Optimal Rates for Random Fourier Features
Bharath K. Sriperumbudur, Zoltan Szabo

TL;DR
This paper provides a comprehensive theoretical analysis of Random Fourier Features, establishing optimal approximation guarantees in various norms and extending the analysis to derivatives of kernels, enhancing understanding of their effectiveness.
Contribution
It offers the first detailed finite-sample theoretical bounds on RFF approximation quality, including for derivatives, improving understanding of their performance and limitations.
Findings
Optimal uniform norm approximation guarantees for RFFs.
Extension of guarantees to $L^r$ norms for $1 \,\le r < \infty$.

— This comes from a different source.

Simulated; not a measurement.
{"formula": "CaHfS3", "space_group": "Pnma", "property": "point defect", "of": {"defect": "interstitial H"}, "method": {"name": "DD-RSH-CAM supercell at one k-point, with the atoms held where r²SCAN left them after a search in PBEsol, and corrected for its size", "program": "VASP 6.6.1, with our DFT code for the band gap and the permittivities, and pydefect 0.10.1 for the correction", "known_error": "Hydrogen's levels were 0.13 eV from measured ones on average in eight semiconductors."}, "notes": ["Charges from +1 to −1 were calculated, in a supercell of 60 atoms whose images lie 9.6 Å apart. There, at one mean-value k-point, away from Γ, VASP relaxed twelve defect structures with PBEsol, and then, with r²SCAN, the best at each charge that the defect held. A relaxation stops, often at its first step in the second functional, once it is predicted to gain under 4 meV more in the first or 8 meV in the second, and that gain is counted. One that runs out of steps may have up to 50 meV left. The size correction (after Kumagai and Oba) uses a static permittivity of 32 to 34 by axis.", "Only its likeliest places were calculated, so a lower one may have been missed. Only the nearest neighbours are listed, so longer bonds may be left out.", "The remaining notes are on the crystal's structure and ground state.", "The gap in r²SCAN is typically 20 to 30% too narrow, by our tests."], "structure": {"cell": {"a": 6.999, "b": 9.562, "c": 6.533}, "sites": [["Ca", "4c", 0.0908, 0.25, 0.4681], ["Hf", "4a", 0, 0, 0], ["S", "4c", 0.4672, 0.25, 0.622], ["S", "8d", 0.1911, 0.5616, 0.6841]], "relaxed_in": "r²SCAN", "starting_structure": "a calculated one from the Materials Project"}, "values": {"host_band_gap_eV": 2.58, "stable_charges": [1, -1], "transition_levels": [{"charges": "+1/-1", "above_valence_band_eV": 2.22, "below_conduction_band_eV": 0.35}]}, "ground_state": {"method": "r²SCAN", "program": "our DFT code", "energy_above_hull_meV_per_atom": 30, "magnetic_order": "none"}, "notes_on_the_results": {"notes": ["VASP then ran DD-RSH-CAM on two of the defect's structures and on the perfect cell, with the atoms held. Those are the states that were stable in r²SCAN or might become so, and the hybrid hasn't tested any other charge. The valence-band top is the perfect cell's highest level, moved by r²SCAN's step from its k-point to the true top, and the gap of 2.6 eV is DD-RSH-CAM's by our DFT code. These values leave out spin–orbit coupling, which narrows the ground state's gap by 0.06 eV. DD-RSH-CAM's share of exact exchange falls from 100% at short range to 13% at long range, which is the inverse of the crystal's electronic permittivity, and is half way between at 0.4 Å. Where a band edge is made of d levels whose shell isn't full, DD-RSH-CAM's gap can be far too wide: by 1 to 3 eV in the monoxides from MnO to NiO (Liu et al., 2020, J. Phys.: Condens. Matter 32, 015502). In our tests it is 0.7 eV too wide in TiO₂, whose shell is empty, and in LiCoO₂, whose cobalt has no moment, it is 6.5 eV where HSE06 gives 4.2.", "As the Fermi level rises through the gap, the defect's charge goes from +1 to −1. (+1/−1) lies 2.22 eV above the valence-band top and 0.35 eV below the conduction-band bottom. It takes more than one electron at once (negative U), and there the charge 0 lies 0.35 eV higher by a hydrogen-like estimate.", "Counting from the valence-band top, the study from r²SCAN's energies, in HSE06's gap of 2.3 eV, has (+1/−1) at 2.01 eV. That puts (+1/−1) 0.33 eV below HSE06's conduction-band bottom.", "At a charge of +1, it has 1 S at 1.34 Å. At a charge of −1, it has 1 Hf at 1.81 Å and 1 Ca at 2.08 Å."]}, "run_times": {"this_property": ["Our DFT code, r²SCAN DFPT permittivity and Born charges with their ground state (20 atoms, 36 k-points, further k-points of its own for the field's response): 1.8 min on 16 vCPUs (AMD EPYC).", "Our DFT code, RPA@r²SCAN dielectric matrix at one q-point with its ground state (20 atoms, 2 k-points, 1,824 empty bands, 150 eV screening cutoff): 75 s on 16 vCPUs (AMD EPYC).", "Our DFT code, DD-RSH-CAM single point (20 atoms, 24 k-points): 2.2 min on 16 vCPUs (AMD EPYC).", "Our DFT code, DD-RSH-CAM's screened stand-in single point with band energies (20 atoms, 24 k-points, bands at 4 k-points): 3.8 min on 16 vCPUs (AMD EPYC).", "Our DFT code, r²SCAN single point (20 atoms, 24 k-points): 15 s on 4 vCPUs (AMD EPYC).", "Our DFT code, HSE06 single point with band energies (20 atoms, 24 k-points, bands at 4 k-points): 3.3 min on 16 vCPUs (AMD EPYC).", "Our DFT code, r²SCAN single point with band energies (20 atoms, 54 k-points, bands at 4 k-points): 21 s on 4 vCPUs (AMD EPYC).", "Our DFT code, r²SCAN DFPT Γ-point phonons, permittivity and Born charges with their ground state (20 atoms, 36 k-points, further k-points of its own for the field's response): 2.5 min on 16 vCPUs (AMD EPYC).", "pydefect, finite-size charge corrections, 15 runs: 2 to 3 s each on 4 vCPUs (AMD EPYC), summing to 40 s.", "Its runs, timed or not, include those on the perfect crystal, and the semilocal search for the defect's structures."]}}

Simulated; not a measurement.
{"material": "amorphous N₅₀Ta₃₆Si₁₄", "nominal_atomic_percent": {"N": 50.0, "Si": 14.0, "Ta": 36.0}, "how_its_cells_were_made": "The learned potential PET-MAD-S 1.6 cooled 6 melts of about 100 atoms (starting temperature 3600 to 3900 K) at 79 to 86 K/ps, with its pressure corrected to DFT's, to 45% of their starting temperature, and then to 300 K in a few ps. VASP, in r²SCAN at one k-point, without spin, then relaxed each glass's atoms and volume at 0 K. Springs keep nitrogen atoms from pairing while a cell is hot, so a real melt might lose that nitrogen as gas. So fast a quench leaves more disorder than a real glass has, and the composition may really crystallise or unmix. A quench can leave far fewer Si–N bonds than a sputtered film has.", "cell": "Number 3 of 6. One cell's values scatter about the glass's.", "atoms_in_the_cell": {"N": 50, "Si": 14, "Ta": 36}, "structure": {"method": "A learned potential's quench, relaxed in r²SCAN by VASP.", "cubic_cell_side_angstrom": 10.715, "positions_angstrom": {"N": [[6.86, 7.05, 3.74], [6.83, 9.97, 4.21], [9.82, 7.51, 0.91], [6.68, 3.56, 5.39], [2.64, 2.35, 8.68], [3.06, 4.99, 1.14], [6.65, 5.09, 2.16], [3.34, 5.61, 9.13], [2.24, 10.53, 7.03], [10.37, 9.86, 1.46], [0.35, 8.65, 6.75], [4.94, 0.98, 5.57], [2.63, 9.56, 10.68], [1.77, 7.92, 1.74], [8.83, 5.0, 0.58], [9.8, 1.42, 2.79], [4.81, 10.24, 2.05], [5.9, 5.97, 5.87], [10.19, 9.56, 4.22], [6.46, 2.83, 0.08], [4.42, 7.55, 0.49], [4.89, 8.7, 5.77], [2.77, 0.27, 4.01], [9.95, 4.51, 8.82], [1.89, 2.99, 3.55], [6.88, 9.66, 10.02], [7.43, 0.04, 1.58], [3.35, 3.06, 5.94], [4.17, 0.23, 9.09], [4.99, 4.06, 7.96], [9.87, 6.42, 3.41], [0.37, 3.25, 1.01], [3.09, 8.13, 7.62], [4.0, 2.17, 0.62], [7.17, 7.66, 1.08], [1.38, 7.49, 4.46], [3.87, 5.74, 3.85], [0.36, 0.96, 5.51], [7.51, 4.81, 7.81], [8.54, 8.42, 6.39], [1.16, 6.65, 10.03], [6.56, 7.71, 7.92], [1.71, 0.93, 1.56], [0.84, 3.49, 7.15], [2.6, 5.75, 6.34], [8.93, 2.31, 0.15], [0.47, 1.14, 9.5], [4.88, 3.27, 2.89], [4.01, 8.3, 3.35], [10.24, 5.97, 6.26]], "Si": [[10.09, 10.34, 9.02], [9.82, 7.44, 7.08], [8.49, 3.27, 5.57], [5.01, 5.2, 9.37], [7.72, 6.4, 8.42], [8.55, 2.55, 3.32], [9.41, 3.54, 1.32], [10.08, 4.42, 7.04], [6.27, 0.94, 7.8], [8.52, 1.57, 7.5], [1.55, 9.13, 7.89], [0.32, 6.03, 4.67], [2.14, 5.19, 10.33], [6.18, 4.53, 6.78]], "Ta": [[4.73, 9.8, 0.0], [0.05, 8.17, 2.81], [9.73, 10.3, 6.27], [8.67, 10.45, 3.31], [6.37, 8.73, 2.63], [7.0, 1.15, 5.19], [2.81, 4.24, 7.56], [2.54, 4.56, 4.69], [0.73, 8.66, 10.61], [2.37, 3.06, 1.52], [1.45, 9.58, 5.06], [8.59, 9.16, 0.53], [0.91, 1.46, 7.45], [4.94, 9.24, 7.72], [8.26, 6.37, 2.15], [6.15, 7.6, 10.03], [4.89, 2.35, 9.44], [5.77, 1.4, 1.82], [7.7, 9.58, 8.09], [4.62, 10.11, 4.22], [3.77, 1.15, 7.17], [5.81, 5.09, 3.97], [7.46, 0.98, 10.22], [3.28, 7.43, 5.39], [9.72, 6.35, 9.91], [5.26, 4.12, 1.08], [8.03, 3.89, 9.64], [2.53, 0.91, 10.25], [2.67, 9.82, 2.15], [10.48, 1.05, 0.77], [0.73, 3.3, 9.5], [3.42, 6.91, 2.06], [3.86, 2.13, 4.2], [6.7, 7.82, 5.68], [0.97, 1.23, 3.64], [3.07, 7.63, 9.51]]}}, "density": {"method": "The volume that VASP's r²SCAN gave after the learned potential's quench.", "known_error": "Against 31 measured amorphous metals it was 3% high on average, and its root-mean-square error in a change was 9%.", "g_per_cm3": 10.3}, "resistivity": {"method": "Calculated by the Kubo–Greenwood formula, in r²SCAN without spin, by our plane-wave PAW DFT code, at 500 eV on a shifted 3×3×3 mesh. The formula's delta function is broadened to a half-width of 0.1 eV at 1/e of its height. The conductivity is averaged over the axes. The structure is VASP's relaxed one, with no thermal motion, so the temperature enters only by the Fermi function. Spin–orbit coupling, localisation beyond the cell, and a real sample's impurities, voids and surfaces are left out.", "known_error": "Our check covered only alloys that are at least half metal, which this isn't. One paper's six films of Ta, W or Mo, with over half Si and N, came out at 0.4 to 1.1 of their measured values.", "cautions": ["Some of these results are doubtful; see the notes after them."], "at_300_k_microohm_cm": 607.0, "at_other_broadenings_microohm_cm": {"0.05 eV": 830.0, "0.2 eV": 629.0, "0.4 eV": 546.0}, "notes_on_the_results": {"cautions": ["Halving or doubling the broadening changes it by over a fifth, so it isn't converged."]}}, "density_of_states": {"method": "Our sums over the same levels, in r²SCAN without spin, by our plane-wave PAW DFT code, each broadened by exp(−x²/s²) with s = 0.15 eV, and counting both spins.", "known_error": "It wasn't checked against measurements. A measured Sommerfeld coefficient is larger than the bare one, by the electrons' coupling to vibrations and spins.", "at_the_fermi_level_per_ev_and_atom": 0.22}, "run_times": ["r²SCAN ground state and Kubo–Greenwood sums in our DFT code (100 atoms): 154 s on 16 vCPUs (AMD EPYC)."]}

Theoretical bounds for RFF approximation of kernel derivatives.
Abstract
Kernel methods represent one of the most powerful tools in machine learning to tackle problems expressed in terms of function values and derivatives due to their capability to represent and model complex relations. While these methods show good versatility, they are computationally intensive and have poor scalability to large data as they require operations on Gram matrices. In order to mitigate this serious computational limitation, recently randomized constructions have been proposed in the literature, which allow the application of fast linear algorithms. Random Fourier features (RFF) are among the most popular and widely applied constructions: they provide an easily computable, low-dimensional feature representation for shift-invariant kernels. Despite the popularity of RFFs, very little is understood theoretically about their approximation quality. In this paper, we provide a…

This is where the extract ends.